Now that I’m a romance writer, my secret is out in the open. But, once, I too, was a closet romance reader – afraid of the sneers and funny looks if I even breathed the name Susan Elizabeth Phillips or mentioned that I had actually read the unabridged version of Gone with the Wind.
My true mettle was tested one day at work when we were asked to talk about our hobbies. At that time, I worked for a large corporation and I was the lone female manager in an engineering development area. All the managers were settled in a conference room in order to meet our new third line manager. He was truly a nice guy and I enjoyed working for him. He asked each of us to go around the table, introduce ourselves and describe things that we liked doing outside of work.
The hair on the back of my neck stood up when he said that. But, I breathed a sigh of relief knowing that I had some time to formulate my answer as he had started with a guy at the far end of the table from me. I decided to listen to what everyone else said and then come up with something. I certainly didn’t want to embarrass myself by blurting out the first thing that should come out of my mouth – “I love reading romance novels”. Keep in mind that the room was full of testosterone and geekiness. I just didn’t fit in.

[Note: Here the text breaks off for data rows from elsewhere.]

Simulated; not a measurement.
{"formula": "KMgSb", "space_group": "P4/nmm", "property": "infrared spectrum", "method": {"name": "r²SCAN+rVV10, from the harmonic vibrations at Γ and the Born charges, with the response to a field in r²SCAN", "program": "dft", "known_error": "In our tests of r²SCAN on 200 measured infrared and Raman lines of 41 crystals, half of the frequencies were within 1.6% and nine in ten within 7%, soft ones worst, but no intensity was compared with a measurement."}, "notes": ["By symmetry, the optical modes are 2A1g + B1g + 3Eg, seen in Raman spectra alone; and 2A2u + 2Eu, seen in infrared spectra alone.", "Only a few kinds of bond are examined in naming a mode's motion, so it may also stretch others.", "The lines are at their harmonic, transverse frequencies. Stability away from Γ wasn't calculated. Intensities are areas, averaged over directions and for a mole of the formula as it's written. A relative one has the largest as 100, and is null where symmetry forbids the line. Brackets give the direction of the field that is absorbed. Only the main shares of the kinetic energy are given.", "The values leave out spin–orbit coupling.", "The remaining notes are on the crystal's structure and ground state.", "The gap in r²SCAN+rVV10 is typically 20 to 30% too narrow, by our tests.", "With spin–orbit coupling a gap in r²SCAN+rVV10 is usually too narrow, so it needn't be nearer the real one than the gap without."], "structure": {"origin_choice": 2, "cell": {"a": 4.798, "c": 8.18}, "sites": [["K", "2c", 0.25, 0.25, 0.353], ["Mg", "2a", 0.75, 0.25, 0], ["Sb", "2c", 0.25, 0.25, 0.7987]], "relaxed_in": "r²SCAN+rVV10", "starting_structure": "a measured one from the Crystallography Open Database"}, "values": {"infrared_active_lines": 4, "strongest_line_cm-1": 197, "its_intensity_km_per_mol": 422, "total_intensity_km_per_mol": 581, "highest_polar_longitudinal_frequency_cm-1": 274, "lines": [{"frequency_cm-1": 80, "symmetry": "Eg", "relative_intensity": null, "raman_active": true, "kinetic_energy": "Sb 72%, K 26%"}, {"frequency_cm-1": 103, "symmetry": "Eu (⊥ c)", "relative_intensity": 17, "raman_active": false, "kinetic_energy": "K 79%, Sb 18%"}, {"frequency_cm-1": 111, "symmetry": "A2u (∥ c)", "relative_intensity": 17, "raman_active": false, "kinetic_energy": "K 76%, Sb 24%"}, {"frequency_cm-1": 113, "symmetry": "Eg", "relative_intensity": null, "raman_active": true, "kinetic_energy": "K 73%, Sb 24%"}, {"frequency_cm-1": 115, "symmetry": "A1g", "relative_intensity": null, "raman_active": true, "kinetic_energy": "Sb 98%"}, {"frequency_cm-1": 121, "symmetry": "A1g", "relative_intensity": null, "raman_active": true, "kinetic_energy": "K 98%"}, {"frequency_cm-1": 197, "symmetry": "Eu (⊥ c)", "relative_intensity": 100, "raman_active": false, "kinetic_energy": "Mg 84%, Sb 16%", "motion": "stretches Mg–Sb"}, {"frequency_cm-1": 201, "symmetry": "B1g", "relative_intensity": null, "raman_active": true, "kinetic_energy": "Mg 100%", "motion": "stretches Mg–Sb"}, {"frequency_cm-1": 238, "symmetry": "Eg", "relative_intensity": null, "raman_active": true, "kinetic_energy": "Mg 95%", "motion": "stretches Mg–Sb"}, {"frequency_cm-1": 271, "symmetry": "A2u (∥ c)", "relative_intensity": 4, "raman_active": false, "kinetic_energy": "Mg 87%", "motion": "stretches Mg–Sb"}]}, "ground_state": {"method": "r²SCAN+rVV10", "program": "dft", "energy_above_hull_meV_per_atom": 0, "magnetic_order": "none"}, "notes_on_the_results": {"notes": ["The Born charges, as means over directions and each element's atoms, are 1.13 for K, 1.48 for Mg and −2.61 for Sb. A line's dipole needn't follow from the mean Born charges, since their principal values run from 0.55 to 1.94 for Mg and from −2.96 to −1.91 for Sb."]}, "run_times": {"this_property": ["r²SCAN+rVV10 finite-difference Γ-point phonons with their ground state (6 atoms, 72 k-points): 67 s on 4 vCPUs (Intel Xeon Platinum 8259CL).", "r²SCAN DFPT permittivity and Born charges with their ground state (6 atoms, 72 k-points, 432-point k-mesh for the density and further k-points of its own for the field's response): 53 s on 4 vCPUs (Intel Xeon 6975P-C).", "Together these used 8.0 vCPU-minutes."]}}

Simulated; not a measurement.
{"formula": "Ba2MoO4", "space_group": "I4/mmm", "property": "phonon-limited electrical resistivity", "method": {"name": "An attempt at harmonic phonons and their coupling to the electrons by linear response in r²SCAN, without spin–orbit coupling, and then at the Boltzmann equation, whose result our own script scales to the converged plasma energy", "program": "dft", "known_error": "In our tests it gave 0.35 to 1.6 times the measured resistivities of 37 compounds, and typically 0.85 times."}, "notes": ["The remaining notes are on the crystal's structure and ground state.", "Without a U, r²SCAN can turn an insulating oxide or halide with moments into a metal.", "r²SCAN can give a metal moments that are too large, or that the real one lacks, and can choose the wrong order."], "caution": "Some of these results are doubtful; see the notes after them.", "structure": {"cell": {"a": 4.027, "c": 13.547}, "sites": [["Ba", "4e", 0, 0, 0.3526], ["Mo", "2a", 0, 0, 0], ["O", "4c", 0, 0.5, 0], ["O", "4e", 0, 0, 0.1543]], "relaxed_in": "r²SCAN", "starting_structure": "a calculated one, made by putting other elements into a structure from the Materials Project or the Crystallography Open Database and relaxing it with the learned potential PET-OMat"}, "values": {"resistivity_300K_microohm_cm": null}, "ground_state": {"method": "r²SCAN", "program": "dft", "energy_above_hull_meV_per_atom": 0, "magnetic_order": "antiferromagnetic"}, "notes_on_the_results": {"notes": ["No value is given. The ground state has moments, which a run in PBEsol didn't keep, and this calculation is of the crystal without them.", "The run's numbers follow all the same. They may be far off.", "The DFT code relaxed the crystal again in r²SCAN, where its volume is 1.3% smaller. Linear response gave its harmonic phonons and their coupling to the electrons, on a mesh that stands for a supercell 11 Å wide. The electrons' smearing of 0.4 eV, with which the phonons were calculated, can hide a weak charge-density wave. For the sums over the Fermi surface, the phonons and their coupling were interpolated onto a much denser mesh.", "By the Boltzmann equation, phonons give a perfect crystal 24.1 μΩ cm at 300 K, as the inverse of its mean conductivity. It is 16.5 in the plane of a and b, and 281 along c.", "Carriers, in r²SCAN: a plasma energy of 3.66 eV, 0.36 states per eV per atom at the Fermi level, and a root mean square speed of 0.47 × 10⁶ m/s. The plasma energy is a root mean square over directions. It is 4.43 in the plane of a and b, and 0.960 along c.", "Scattering: λ = 0.26, and λ_tr = 0.34 with each collision counted by how much it turns the current. Half of λ_tr comes from phonons under 35.5 meV. The lifetime, by Drude's formula, is 15.2 fs.", "In μΩ cm, the resistivity is 1207 λ_tr over the square of the plasma energy in eV, times 0.82 for how fully 300 K excites the phonons, and times 0.97 for the rest: the current favours the states that scatter least, and the bands change within kT of the Fermi level. With only the temperature and the phonons' excitation changed, as in Ziman's formula, it rises by 0.453% per K at 300 K, and falls to 1.79 μΩ cm at 77 K, where that formula errs high. Half of the resistivity at 77 K comes from phonons under 15.2 meV.", "The mean free path, weighted by the current, is 7.69 nm. A square wire 8 nm wide along a, the best of three directions at right angles, would have 24.2 μΩ cm, if its walls scatter every electron diffusely. Wires in other directions may differ: in our two tests on cubic metals, they gave up to 7% more in NiAl, and about twice as much in ReO₃.", "By Drude's formula, the resistivity is scaled from the plasma energy on the Fermi surface's mesh to the converged one. The mean free path isn't scaled, and its change with the mesh isn't given. With an eighth of the points on the mesh for the Fermi surface, the resistivity comes out 1% lower, and the wire's differs by 1%. The full mesh's density of states is within 3% of the converged one. The phonons' own mesh wasn't refined. At q = (0.5, 0, 0.5) in the reciprocal axes of the cell that is given, where a distortion would double the primitive cell, the phonons are merely interpolated, so an instability there could be missed.", "The remaining notes are on the crystal's structure and ground state.", "In its magnetic order, a distortion strains the crystal by up to 1.3%, which is averaged out in the structure that is given."]}, "run_times": {"this_property": ["r²SCAN single point, 2 runs (7 atoms): 5 s (100 k-points) and 12 s (800 k-points) on 4 vCPUs (Intel Xeon).", "r²SCAN relaxation (7 atoms, 400 k-points, 6 steps): 17 s on 4 vCPUs (Intel Xeon).", "r²SCAN DFPT electron–phonon coupling with its ground state, Boltzmann resistivity and Eliashberg equations (7 atoms, 432 k-points, 16-point q-mesh, 8,192-point fine k- and q-mesh): 55 min on 60 vCPUs (Intel Xeon).", "Together these used 55 vCPU-hours."]}}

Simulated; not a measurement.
{"formula": "C16H14Cl2Cu2N2O2", "space_group": "P2_1/c", "property": "orbital make-up of the electronic states", "method": {"name": "r²SCAN+rVV10, with Löwdin's projections of the states", "program": "our DFT code", "known_error": "In our tests on 61 crystals, our DFT code and VASP agreed within 0.05 eV on a centre and 1 point on a share nine times in ten, but another choice of orbitals often changes a share by 10 to 60% of itself, and typically moves a centre by 0.1 eV, or by 0.3 for an early metal's d and 0.7 for a metal's p."}, "notes": ["Our DFT code projects the states on free atoms' orbitals, made orthogonal by Löwdin's method, and our own script averages over energy, so counts and shares are approximate.", "A shell's centre is the mean energy of the middle 80% of its filled states, over all its element's atoms, and its marks are the means around their 10% and 90% points. Its count includes its share of the bonds, so a formally empty shell has one too.", "Energies are from the valence-band top, and states are counted down to −12 eV. A shell may have gaps between its marks, so its centre is a mean and needn't be a level. Weight in a distant band can pull a mark far out, and the centre too.", "The shares of the highest filled and the lowest empty state are means over any states that are degenerate with them. Those within 0.3 eV can differ, since a flatter band nearby can outweigh that state.", "The rest of the states lies in shells that aren't named, such as most elements' outer s, or in no orbital, as between the atoms. Most metals' empty p shells aren't projected on, so their neighbours' counts and shares take in part of that weight.", "The remaining notes are on the crystal's structure and ground state.", "r²SCAN binds monovalent Cu in halides too weakly against divalent Cu and the metal, by 0.3 to 0.5 eV for each Cu atom in our tests against measurement. So it makes the real CuCl, CuBr and CuI unstable, and halides with less Cu too stable.", "r²SCAN+rVV10 puts Cu's and Ag's filled d levels too high, so such a compound's gap is typically 0.6 to 1.1 eV too narrow, and can close."], "caution": "Some of these results are doubtful; see the notes after them.", "structure": {"cell": {"a": 10.234, "b": 6.032, "c": 13.545, "beta": 109.15}, "sites": [["N", "4e", 0.232, 0.052, 0.2221], ["H", "4e", 0.0046, 0.09, 0.5679], ["H", "4e", 0.057, 0.2582, 0.8481], ["H", "4e", 0.1529, 0.5897, 0.446], ["H", "4e", 0.1938, 0.7664, 0.7601], ["H", "4e", 0.2534, 0.128, 0.6754], ["H", "4e", 0.3652, 0.1611, 0.92], ["H", "4e", 0.389, 0.6975, 0.5723], ["Cu", "4e", 0.4274, 0.048, 0.3101], ["C", "4e", 0.0079, 0.6141, 0.6567], ["C", "4e", 0.0427, 0.2426, 0.6089], ["C", "4e", 0.045, 0.5785, 0.3979], ["C", "4e", 0.1468, 0.6203, 0.7162], ["C", "4e", 0.1806, 0.2379, 0.169], ["C", "4e", 0.3545, 0.0182, 0.4925], ["C", "4e", 0.4206, 0.1841, 0.4444], ["C", "4e", 0.4419, 0.6639, 0.0508], ["O", "4e", 0.2308, 0.0296, 0.4829], ["Cl", "4e", 0.4665, 0.6514, 0.3089]], "relaxed_in": "r²SCAN+rVV10", "starting_structure": "a measured one from the Crystallography Open Database"}, "values": {"filled_shells": {"N 2p": {"electrons_per_atom": 3.6, "centre_eV": -5.3, "lower_mark_eV": -10.4, "upper_mark_eV": -1.7}, "H 1s": {"electrons_per_atom": 0.7, "centre_eV": -6.32, "lower_mark_eV": -10.5, "upper_mark_eV": -3.5}, "Cu 3d": {"electrons_per_atom": 9.5, "centre_eV": -1.39, "lower_mark_eV": -3.3, "upper_mark_eV": -0.2}, "C 2p": {"electrons_per_atom": 2.8, "centre_eV": -5.42, "lower_mark_eV": -10.1, "upper_mark_eV": -1.7}, "O 2p": {"electrons_per_atom": 4.6, "centre_eV": -3.49, "lower_mark_eV": -7.0, "upper_mark_eV": -0.8}, "Cl 3p": {"electrons_per_atom": 5.7, "centre_eV": -2.27, "lower_mark_eV": -3.8, "upper_mark_eV": -0.3}}, "shares_within_0.3_eV_of_the_valence_band_top_percent": {"Cu 3d": 57, "Cl 3p": 27, "C 2p": 7, "O 2p": 4, "N 2p": 2, "the rest": 3}, "shares_within_0.3_eV_of_the_conduction_band_bottom_percent": {"C 2p": 44, "O 2p": 27, "Cu 3d": 18, "Cl 3p": 4, "N 2p": 3, "H 1s": 1, "the rest": 3}, "shares_of_the_highest_filled_state_percent": {"Cu 3d": 58, "Cl 3p": 32, "C 2p": 4, "N 2p": 1, "O 2p": 1, "the rest": 3}, "shares_of_the_lowest_empty_state_percent": {"C 2p": 45, "O 2p": 26, "Cu 3d": 18, "Cl 3p": 4, "N 2p": 3, "H 1s": 1, "the rest": 3}}, "ground_state": {"method": "r²SCAN+rVV10", "program": "our DFT code", "energy_above_hull_meV_per_atom": 248, "magnetic_order": "none"}, "notes_on_the_results": {"notes": ["What a shell has below the lowest energy that is counted, as in the 2s bands of N, O and F, is left out, so its count can be short. That limit may run through a band here, so the marks and centres of N 2p, H 1s and C 2p may depend on it.", "The remaining notes are on the crystal's structure and ground state.", "Its volume ends 5% smaller than in the measured structure from which it began. The calculation leaves out thermal and zero-point expansion."]}, "run_times": {"this_property": ["Our DFT code, r²SCAN+rVV10 single point with density of states (76 atoms, 36 k-points, 270-point k-mesh for the density of states): 2.5 min on 16 vCPUs (AMD EPYC)."]}}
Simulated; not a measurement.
{"formula": "CaMg(CO3)2", "space_group": "R-3", "property": "point defect", "of": {"defect": "Cl on O's site"}, "method": {"name": "r²SCAN supercell at one k-point, searched from several starting structures in PBEsol, corrected for its size, and set against HSE06's band edges", "program": "VASP 6.6.1, with our DFT code for the band edges and the permittivity, and pydefect 0.10.1 for the correction", "known_error": "Twenty donors' levels were 0.15 eV from measured ones on average, but the seven deeper than 0.1 eV were 0.4 off and the worst 1.4; formation energies were 0.5 eV off for Schottky and Frenkel pairs, nearly all in halides, and a like calculation of neutral oxygen vacancies was 0.8 eV off."}, "notes": ["Charges from +1 to −1 were calculated, in a supercell of 80 atoms whose images lie 9.6 Å apart. There, at one mean-value k-point, away from Γ, VASP relaxed nine defect structures with PBEsol, and then, with r²SCAN, the best at each charge that the defect held. A relaxation stops, often at its first step in the second functional, once it is predicted to gain under 4 meV more in the first or 8 meV in the second, and that gain is counted. One that runs out of steps may have up to 50 meV left. The size correction (after Kumagai and Oba) uses a static permittivity of 6.4 to 8.0 by axis.", "The remaining notes are on the crystal's structure and ground state.", "The gap in r²SCAN is typically 20 to 30% too narrow, by our tests."], "caution": "Some of these results are doubtful; see the notes after them.", "values": {"host_band_gap_eV": 7.21, "stable_charges": [1, 0, -1], "transition_levels": [{"charges": "+1/0", "above_valence_band_eV": 4.28, "below_conduction_band_eV": 2.93}, {"charges": "0/-1", "above_valence_band_eV": 4.58, "below_conduction_band_eV": 2.63}], "formation_energy_with_fermi_level_at_valence_band_top_eV": {"+1": -0.35, "0": 3.93, "-1": 8.51}, "formation_energy_with_fermi_level_in_mid_gap_eV": 3.26, "growth_for_these_energies": {"favours_the_defect": "most", "chemical_potentials_from_elements_at_0_K_eV": {"Cl": -1.2, "O": -2.13}, "in_equilibrium_with": ["elemental C", "Cl₂ gas at 1000 K and 1 bar", "solid MgCO₃ from the Materials Project", "solid CaCl₂ from the Materials Project"]}, "unpaired_electrons": {"+1": 0, "0": 1, "-1": 0}, "capture_of_a_carrier": {"charge_before": 0, "captures": "hole", "zero_phonon_line_eV": 4.28, "relaxation_energy_eV": 2.49, "mean_phonon_energy_meV": 76, "huang_rhys_factor": 32.6, "classical_barrier_to_nonradiative_capture_eV": 0.32, "emission_peak_if_radiative_eV": 1.79, "emission_width_at_300_K_eV": 1.08}}, "structure": {"cell": {"a": 4.81, "c": 15.937}, "sites": [["Ca", "3a", 0, 0, 0], ["Mg", "3b", 0, 0, 0.5], ["C", "6c", 0, 0, 0.2427], ["O", "18f", 0.0342, 0.2826, 0.2437]], "relaxed_in": "r²SCAN", "starting_structure": "a measured one from the Crystallography Open Database"}, "ground_state": {"method": "r²SCAN", "program": "our DFT code", "energy_above_hull_meV_per_atom": 0, "magnetic_order": "none"}, "notes_on_the_results": {"notes": ["Aligned by the mean electrostatic potential, HSE06's valence-band top lies 0.92 eV below r²SCAN's, and its conduction-band bottom 0.47 eV above r²SCAN's, whose gap is 5.83 eV with the supercell's settings. Unless it is said below, a deep level stays put while those edges move, so its depth changes by that edge's shift.", "At a charge of +1, it has 1 C at 1.79 Å, 1 Mg at 2.44 Å and 1 Ca at 2.67 Å, where O had 1 C at 1.28 Å, 1 Mg at 2.08 Å and 1 Ca at 2.38 Å, and lies 0.3 Å off the site. At a charge of 0, with one unpaired electron and 56% of the atoms' spin on one C, it has 2 C at 2.12 to 3.02 Å, 1 Mg at 2.36 Å and 2 Ca at 2.55 to 3.03 Å, where O had 1 C at 1.28 Å, 1 Mg at 2.08 Å and 1 Ca at 2.38 Å, and lies 0.4 Å off the site. At a charge of −1, it has 1 Mg at 2.31 Å, 2 Ca at 2.56 to 2.79 Å, 1 C at 2.57 Å and 2 O at 2.77 Å, where O had 1 C at 1.28 Å, 1 Mg at 2.08 Å, 2 O at 2.23 to 2.91 Å and 1 Ca at 2.38 Å, and lies 0.5 Å off the site, and one C atom has moved 1.0 Å away from the defect's site.", "At a charge of 0 the defect can capture a hole from the valence-band top, which frees 4.28 eV. The atoms then move, by 3.3 amu^½ Å in mass-weighted distance, and give 2.49 eV to phonons, so the emission peaks at 1.79 eV. Of that relaxation, 0.47 eV is the correction for the cell's size, mostly for the ions' polarisation beyond it. The motion and its forces are only those within the cell. By the forces that set off that motion, the phonons' mean energy is 76 meV, and so the Huang–Rhys factor is 33. That makes the band 1.03 eV wide at half its height in the cold, and 1.08 eV at 300 K. The two states' parabolas cross 0.32 eV up, which is the classical barrier to capture without light. Any error in HSE06's gap passes into these energies. Stiff modes rule the phonons' mean energy, so the Huang–Rhys factor is a lower bound. The hole is taken from its band's edge, though by this method it first traps itself in this crystal, by 1.05 eV, which would lower the zero-phonon line by as much. In our tests in GaN, this method's emission peaks were 0.15 to 0.9 eV too low.", "Cl₂ and O₂ are taken as no richer than at 1000 K and 1 bar, and all else is at 0 K. With the Fermi level less than 0.35 eV above the valence-band top its energy is below zero, so it would form until it had pushed the Fermi level back.", "Only the nearest neighbours are listed, so longer bonds may be left out. HSE06 often makes so wide a gap too narrow, by a few tenths of an eV or, in the widest, by over 2 eV, so levels may lie further from one edge or both than is given, and one just inside the true gap may be missed. The edges' error also passes into the formation energies of charged states, and of those with a shallow or localised carrier."]}, "run_times": {"this_property": ["Our DFT code, r²SCAN single point (10 atoms, 98 k-points): 5 s on 4 vCPUs (AMD EPYC).", "Our DFT code, HSE06 single point with band energies (10 atoms, 4×4×4 k-mesh, bands at 3 k-points): 19 s on 16 vCPUs (AMD EPYC).", "Our DFT code, r²SCAN single point with band energies (10 atoms, 196 k-points, bands at 4 k-points): 6 s on 4 vCPUs (AMD EPYC).", "Our DFT code, r²SCAN DFPT Γ-point phonons, permittivity and Born charges with their ground state (10 atoms, 98 k-points, further k-points of its own for the field's response): 12 s on 16 vCPUs (AMD EPYC).", "pydefect, finite-size charge corrections, 10 runs: 2 to 3 s each on 4 vCPUs, summing to 22 s.", "Its runs, timed or not, include those on the perfect crystal, and any on an element, but not those behind its hull of competing phases."]}}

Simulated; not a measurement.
{"formula": "AgInS2", "space_group": "I-42d", "property": "point defect", "of": {"defect": "Sr on Ag's site"}, "method": {"name": "HSE06 supercell at one k-point, with the atoms relaxed from where r²SCAN left them after a search in PBEsol, and corrected for its size, with r²SCAN's changes of energy in a larger supercell of 96 atoms", "program": "VASP 6.6.1, with our DFT code for the band gap and the permittivities, and pydefect 0.10.1 for the correction", "known_error": "Twenty donors' levels were 0.13 eV from measured ones on average, but the eight deeper than 0.1 eV were 0.3 off and the worst 1.2; those tests had no larger supercell and no relaxation in the hybrid."}, "notes": ["Charges from +1 to −1 were calculated, in a supercell of 48 atoms whose images lie 10.9 Å apart. There, at one mean-value k-point, away from Γ, VASP relaxed nine defect structures with PBEsol, and then, with r²SCAN, the best at each charge that the defect held. A relaxation stops, often at its first step in the second functional, once it is predicted to gain under 4 meV more in the first or 8 meV in the second, and that gain is counted. One that runs out of steps may have up to 50 meV left. The size correction (after Kumagai and Oba) uses a static permittivity of 9.5 to 10.1 by axis.", "Only the nearest neighbours are listed, so longer bonds may be left out.", "A shallow level's depth isn't the hybrid's own, since the model takes its mass and permittivity from the study in r²SCAN.", "The remaining notes are on the crystal's structure and ground state.", "r²SCAN puts Cu's and Ag's filled d levels too high, so such a compound's gap is typically 0.6 to 1.1 eV too narrow, and can close."], "caution": "Some of these results are doubtful; see the notes after them.", "values": {"host_band_gap_eV": 1.53, "stable_charges": [1, 0], "transition_levels": [{"charges": "+1/0", "above_valence_band_eV": 1.51, "below_conduction_band_eV": 0.02, "kind": "shallow donor"}]}, "structure": {"cell": {"a": 5.897, "c": 11.328}, "sites": [["Ag", "4a", 0, 0, 0], ["In", "4b", 0, 0, 0.5], ["S", "8d", 0.2618, 0.25, 0.125]], "relaxed_in": "r²SCAN", "starting_structure": "a measured one from the Crystallography Open Database"}, "ground_state": {"method": "r²SCAN", "program": "our DFT code", "energy_above_hull_meV_per_atom": 0, "magnetic_order": "none"}, "notes_on_the_results": {"notes": ["VASP then relaxed the perfect cell and three of the defect's structures in HSE06, on the same lattice. The perfect cell's atoms moved by up to 0.02 Å, which gained 0.03 eV, and the defect's structures were given the same moves beforehand. The valence-band top is the perfect cell's highest level, moved by r²SCAN's step from its k-point to the true top. The gap of 1.53 eV is HSE06's by our DFT code on r²SCAN's structure, plus the 0.06 eV by which relaxing widened it at the cell's k-point.", "With r²SCAN, VASP also relaxed the states that are stable or nearly so in a larger supercell, of 96 atoms whose images lie 13.7 Å apart, and corrected them likewise. That changed their energies by −0.03 eV at +1. HSE06 wasn't run in that cell, and its energies at those charges are given the same changes.", "As the Fermi level rises through the gap, the defect's charge goes from +1 to 0. (+1/0) is shallow: no deeper state of its electron was found, and a hydrogen-like model with a calculated band mass of 0.15 free-electron masses binds it by roughly 0.022 eV. No negative state was found to be stable in the gap.", "Counting from the valence-band top, the study from r²SCAN's energies, in HSE06's gap of 1.47 eV on r²SCAN's structure, has (+1/0) shallow, about 0.022 eV from the conduction-band bottom by a hydrogen-like model.", "At a charge of +1, it has 4 S at 2.83 Å, where Ag had 4 S at 2.57 Å.", "In HSE06 some of the charge is in a band at a charge of 0, so that state is left out.", "The defect's own relaxation in HSE06 gained 0.01 eV at +1 and 0.02 eV at −1.", "At a charge of −1 the extra electrons spread widely from each of the search's usual starting structures that settled in PBEsol, whose conduction band lies too low. So three distorted starting structures were relaxed again at a k-point where that band lies 0.55 eV higher. The lowest structure that kept those electrons localised was relaxed in r²SCAN at the usual k-point, and kept them there too.", "These further numbers aren't settled. A state at a charge of 0 isn't counted, since some of the charge is in a band. If it is counted, then by HSE06's own states, at +1, 0 and −1, (+1/0) lies 0.68 eV inside the conduction band. The energy of so spread an electron depends on the cell. At its one k-point, the perfect crystal's lowest empty level lies 0.94 eV above the conduction-band bottom, and the electron gains up to 0.11 eV by exchange with itself."]}, "run_times": {"this_property": ["Our DFT code, r²SCAN single point (8 atoms, 75 k-points): 8 s on 4 vCPUs (Intel Xeon).", "Our DFT code, HSE06 single point with band energies (8 atoms, 75 k-points, bands at 2 k-points): 42 s on 16 vCPUs (AMD EPYC).", "Our DFT code, r²SCAN single point with band energies (8 atoms, 5×5×5 k-mesh, bands at 4 k-points): 10 s on 4 vCPUs (AMD EPYC).", "Our DFT code, r²SCAN DFPT Γ-point phonons, permittivity and Born charges with their ground state (8 atoms, 147 k-points, further k-points of its own for the field's response): 46 s on 16 vCPUs (Intel Xeon).", "pydefect, finite-size charge corrections, 12 runs: 1 to 3 s each on 4 vCPUs, summing to 23 s.", "Its runs, timed or not, include those on the perfect crystal, and the semilocal search for the defect's structures."]}}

One man told about building a playhouse for his daughters with his bare hands using only a hand saw, hammer and nails. Another gave a dissertation about how he built a circuit to control his coffee pot and toaster. How did he know how to do that? Someone had lovingly restored a 1967 Mustang. He was so proud that at the end of the project there were no spare parts lying dejectedly on the garage floor with a sign on them that said “what do I do with this?” Stories of woodworking, bowling, fishing, hunting and an occasional golf story filled the room.
My palms began to sweat. Should I mention my love affair with my new, shiny bread machine? Who knew you could make wheat bread one day and rye bread the next? How about the pine cone wreath I assembled in my basement and now had proudly hanging on my front door? Dare I mention that I aced a ribbon making class and am now looking forward to wrapping Christmas presents that look like they were done by a very well trained elf?
When my turn finally came I told about training for a Centurion bicycle ride with my husband (all true), that I was in a ladies bowling league proudly bowling on a team named the ‘Guttersnipes’ and that I was a rabid Minnesota Vikings fan. Go Vikes!
Whew! Disaster averted. At least I wasn’t laughed out of the room. But, my true love was nestled safely inside my purse. Maybe I could read a few chapters in my car during lunch.